As osbot mentioned, the AI tactic is "mad rush for the flanks". With no flanks, the AI appears to suddenly have no idea what to do, and most of its makes dumb moves, sits backs, or luanches a sucide attack.


Greeks have archers..
I never said they didn't......

They do not have horse archers. Archers aren't very usefull on the offensive, they are best for fighting seiges.

Mr. Juice
10-02-2004, 23:50
Ahhhh... I see now. Thanks.

metatron
10-03-2004, 02:08
Scipiones are fun. It takes a strong Navy, but if you can grab Carthage and Sicily, it's not that important. The open area makes for great Cav armies/battles.

Ktonos
10-03-2004, 02:28
Sorry man, I did not see the "horse" part in your post.

Playing as the Greeks but the lack of different units is frastrating indeed even if you can recruite Spartans.

The most fun factions must be the Egyptians and the Macedonians. Both have very special units wich are exciting to use.

hoof
10-03-2004, 10:41
If you want a challenge, try the British. While having a nearly invulnerable island production machine might sound nice, the British have two big problems: 1) They have no cavalry (all their cav units are chariots), 2) they have no archers (just slingers).

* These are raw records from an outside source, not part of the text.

Relaxed structures: P-4m2 Si3Ge(210) [diamond structure (310)] on P42/mnm MgH2(101)

1 cell of Si3Ge(210) on 2 of MgH2(101), with [001] along [10-1]; the film is strained by +3.3% and −2.2% in the plane and −0.1% along its normal. The learned potential PET-MAD placed the film on the substrate, for up to three pairs of terminations. DFT then relaxed up to 6 Å on each side of the interface, with the rest of the substrate held and the rest of the film rigid, and the same atoms of each slab alone.

The interface (Ge13H70Mg32Si39), relaxed in r2SCAN+rVV10:
154
Lattice="0 5.3745 0 -8.9351 0 0 0 0 57.6" pbc="T T F"
H -8.09 2.51 7.15
H -3.623 2.51 7.15
H -7.548 5.19 7.152
H -3.08 5.19 7.152
Mg -8.755 0.994 7.968
Mg -4.287 0.994 7.968
Mg -6.877 3.679 7.969
Mg -2.409 3.679 7.969
H -5.858 2.025 8.619
H -1.39 2.025 8.619
H -5.312 4.713 8.619
H -0.844 4.713 8.619
H -8.069 0.812 9.727
H -3.602 0.812 9.727
H -7.561 3.503 9.729
H -3.094 3.503 9.729
Mg -6.668 1.924 10.408
Mg -2.201 1.924 10.408
Mg -4.5 4.611 10.408
Mg -0.032 4.611 10.408
H -5.849 0.348 11.163
H -1.381 0.348 11.163
H -5.326 3.038 11.168
H -0.858 3.038 11.168
H -8.087 4.51 12.148
H -3.619 4.51 12.148
H -7.546 1.826 12.151
H -3.078 1.826 12.151
Mg -6.701 0.242 12.892
Mg -2.234 0.242 12.892
Mg -4.468 2.93 12.892
Mg 0 2.93 12.892
H -5.34 1.375 13.649
H -0.872 1.375 13.649
H -5.829 4.062 13.649
H -1.362 4.062 13.649
H -7.573 0.137 14.618
H -3.106 0.137 14.618
H -8.063 2.824 14.618
H -3.596 2.824 14.618
Mg -4.468 1.269 15.375
Mg 0 1.269 15.375
Mg -6.701 3.956 15.375
Mg -2.234 3.956 15.375
H -5.829 2.401 16.132
H -1.362 2.401 16.132
H -5.34 5.088 16.132
H -0.872 5.088 16.132
H -8.063 1.163 17.102
H -3.596 1.163 17.102
H -7.573 3.851 17.102
H -3.106 3.851 17.102
Mg -6.701 2.295 17.858
Mg -2.234 2.295 17.858
Mg -4.468 4.983 17.858
Mg 0 4.983 17.858
H -5.829 0.74 18.616
H -1.362 0.74 18.616
H -5.34 3.427 18.616
H -0.872 3.427 18.616
H -7.573 2.19 19.585
H -3.106 2.19 19.585
H -8.063 4.877 19.585
H -3.596 4.877 19.585
Mg -6.701 0.634 20.342
Mg -2.234 0.634 20.342
Mg -4.468 3.322 20.342
Mg 0 3.322 20.342
H -5.342 1.765 21.07
H -0.89 1.771 21.088
H -5.836 4.445 21.108
H -1.369 4.437 21.105
H -7.568 0.546 22.055
H -3.097 0.492 22.058
H -8.101 3.218 22.12
H -3.587 3.214 22.122
Mg -4.487 1.596 22.748
Mg -0.085 1.593 22.807
Mg -6.743 4.375 22.834
Mg -2.184 4.338 22.9
H -5.295 0.026 23.559
H -0.836 0.063 23.585
H -5.807 2.819 23.558
H -1.366 2.773 23.7
H -3.607 1.473 24.389
H -8.016 1.599 24.381
H -7.598 4.284 24.788
H -3.05 4.182 24.904
Mg -6.7 2.568 25.182
Mg -2.327 2.357 25.34
Mg -4.431 0.1 25.38
Mg -8.503 0.374 25.681
H -6.031 0.925 25.804
H -1.208 1.057 25.928
H -5.313 3.758 26.076
Si -5.459 3.378 27.595
H -0.844 4.804 27.58
Si -3.731 1.725 27.708
Ge -7.707 2.38 27.713
Si -0.379 3.885 28.704
Si -4.965 5.359 28.779
Ge -2.317 2.64 29.465
Si -6.821 1.187 29.58
Si -3.995 4.046 30.473
Si -8.574 5.28 30.461
Si -1.413 1.27 31.246
Ge -5.828 2.631 31.247
Si -7.613 3.978 32.164
Si -3.156 5.36 32.2
Si -4.969 1.25 33.019
Ge -0.475 2.642 33.007
Si -2.252 4.005 33.882
Si -6.746 5.33 33.894
Si -8.543 1.25 34.746
Ge -4.049 2.642 34.734
Si -5.826 4.005 35.61
Si -1.385 5.33 35.621
Si -3.182 1.25 36.474
Ge -7.623 2.642 36.462
Si -0.465 4.005 37.337
Si -4.959 5.33 37.349
Si -6.756 1.25 38.201
Ge -2.262 2.642 38.189
Si -4.039 4.005 39.065
Si -8.533 5.33 39.076
Si -1.395 1.25 39.929
Ge -5.836 2.642 39.917
Si -7.613 4.005 40.792
Si -3.172 5.33 40.804
Ge -0.475 2.642 41.644
Si -4.969 1.25 41.656
Si -2.252 4.005 42.52
Si -6.746 5.33 42.531
Si -8.543 1.25 43.384
Ge -4.049 2.642 43.372
Si -1.379 5.323 44.242
Si -5.833 4.001 44.251
Si -3.159 1.243 45.104
Ge -7.615 2.634 45.115
Si -0.48 3.99 45.95
Si -4.932 5.32 45.988
Ge -2.261 2.632 46.826
Si -6.705 1.253 46.851
Si -8.536 5.366 47.626
Si -4.018 3.991 47.714
Si -1.329 1.262 48.535
Ge -5.693 2.535 48.587
H -8.101 4.48 48.738
H -6.706 3.307 49.417
Si -2.839 5.08 49.435
H -5.05 1.557 49.559
H -0.776 2.131 49.614
H -2.026 4.023 50.098
H -3.701 0.29 50.492

The strained slab of P-4m2 Si3Ge(210) [diamond structure (310)] alone (Ge13H6Si39), relaxed in r2SCAN+rVV10:
58
Lattice="0 5.3745 0 -8.9351 0 0 0 0 38.4" pbc="T T F"
Ge -7.792 2.21 7.694
Si -3.819 1.668 7.898
Si -5.576 3.149 8.108
Si -5.03 5.29 8.951
Si -0.227 3.553 9.149
Ge -2.391 2.613 9.647
Si -6.874 1.151 9.766
Si -4.054 4.023 10.699
Si -8.627 5.24 10.699
Si -1.47 1.231 11.48
Ge -5.868 2.576 11.466
Si -7.642 3.928 12.404
Si -3.209 5.322 12.439
Ge -0.517 2.604 13.243
Si -5.011 1.212 13.255
Si -2.294 3.967 14.118
Si -6.787 5.292 14.13
Si -8.585 1.212 14.982
Ge -4.091 2.604 14.97
Si -5.868 3.967 15.845
Si -1.426 5.292 15.857
Si -3.224 1.212 16.709
Ge -7.665 2.604 16.698
Si -0.507 3.967 17.573
Si -5 5.292 17.584
Si -6.798 1.212 18.437
Ge -2.304 2.604 18.425
Si -4.081 3.967 19.3
Si -8.574 5.292 19.312
Si -1.437 1.212 20.164
Ge -5.878 2.604 20.152
Si -7.655 3.967 21.028
Si -3.213 5.292 21.04
Si -5.011 1.212 21.892
Ge -0.517 2.604 21.88
Si -2.294 3.967 22.755
Si -6.787 5.292 22.767
Si -8.585 1.212 23.619
Ge -4.091 2.604 23.608
Si -5.875 3.963 24.487
Si -1.42 5.285 24.478
Si -3.201 1.205 25.34
Ge -7.656 2.595 25.351
Si -0.521 3.951 26.185
Si -4.974 5.282 26.224
Si -6.746 1.215 27.087
Ge -2.303 2.593 27.061
Si -4.059 3.953 27.95
Si -8.577 5.328 27.862
Si -1.371 1.224 28.771
Ge -5.734 2.497 28.823
H -8.142 4.442 28.974
H -6.747 3.268 29.653
Si -2.88 5.041 29.671
H -5.091 1.519 29.794
H -0.818 2.092 29.85
H -2.067 3.985 30.334
H -3.743 0.252 30.728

Usually I can deal with no cav or no archers, but not both. The problem is when facing an enemy who fields archers. Counter archer fire can solve that problem, as can cavalry, but with neither, you're pretty much resigned to being a pincushion. Fortunatly that doesn't matter during the early part of the campaign (the other barbarian factions don't have much in the way of missile troops either). But if the Roman troops start fielding archers, or you head east and run into the Parthians, you are going to be in big trouble.

The chariots suffer from a big problem in that they can't "mop up" very easily. While they can cause units to rout effectively, they cannot take advantage of that rout like cavalry can. They simply do not kill spread-out units quickly enough. I've seen some British chariot units spend 10 time-accelerated minutes trying to kill the last dozen or so men in a routing unit before. A simple unit of light cavalry can kill hundreds of fleeing enemy men in the same time.

Oh, and if you like playing on hard or worse battlefield AI, you will have to deal with the attack/defensive bonuses the AI gets in hand-to-hand combat. I did a bunch of tests, and on Hard, the AI gets a huge combat bonus (in controlled Hastati vs Hastati tests I saw the AI beat me 100% of the time with consistently 2/3 of their men left and about 5 of my men left). What this means is that you have to use flanking tactics to win, and w/o cavalry, this becomes a lot harder. Head-on fights simply won't work on Hard.

Thus, if anyone is able to win the big campaign (50 territories + rome) as the British, I'm going to be very impressed, even more impressed if they do it on Hard.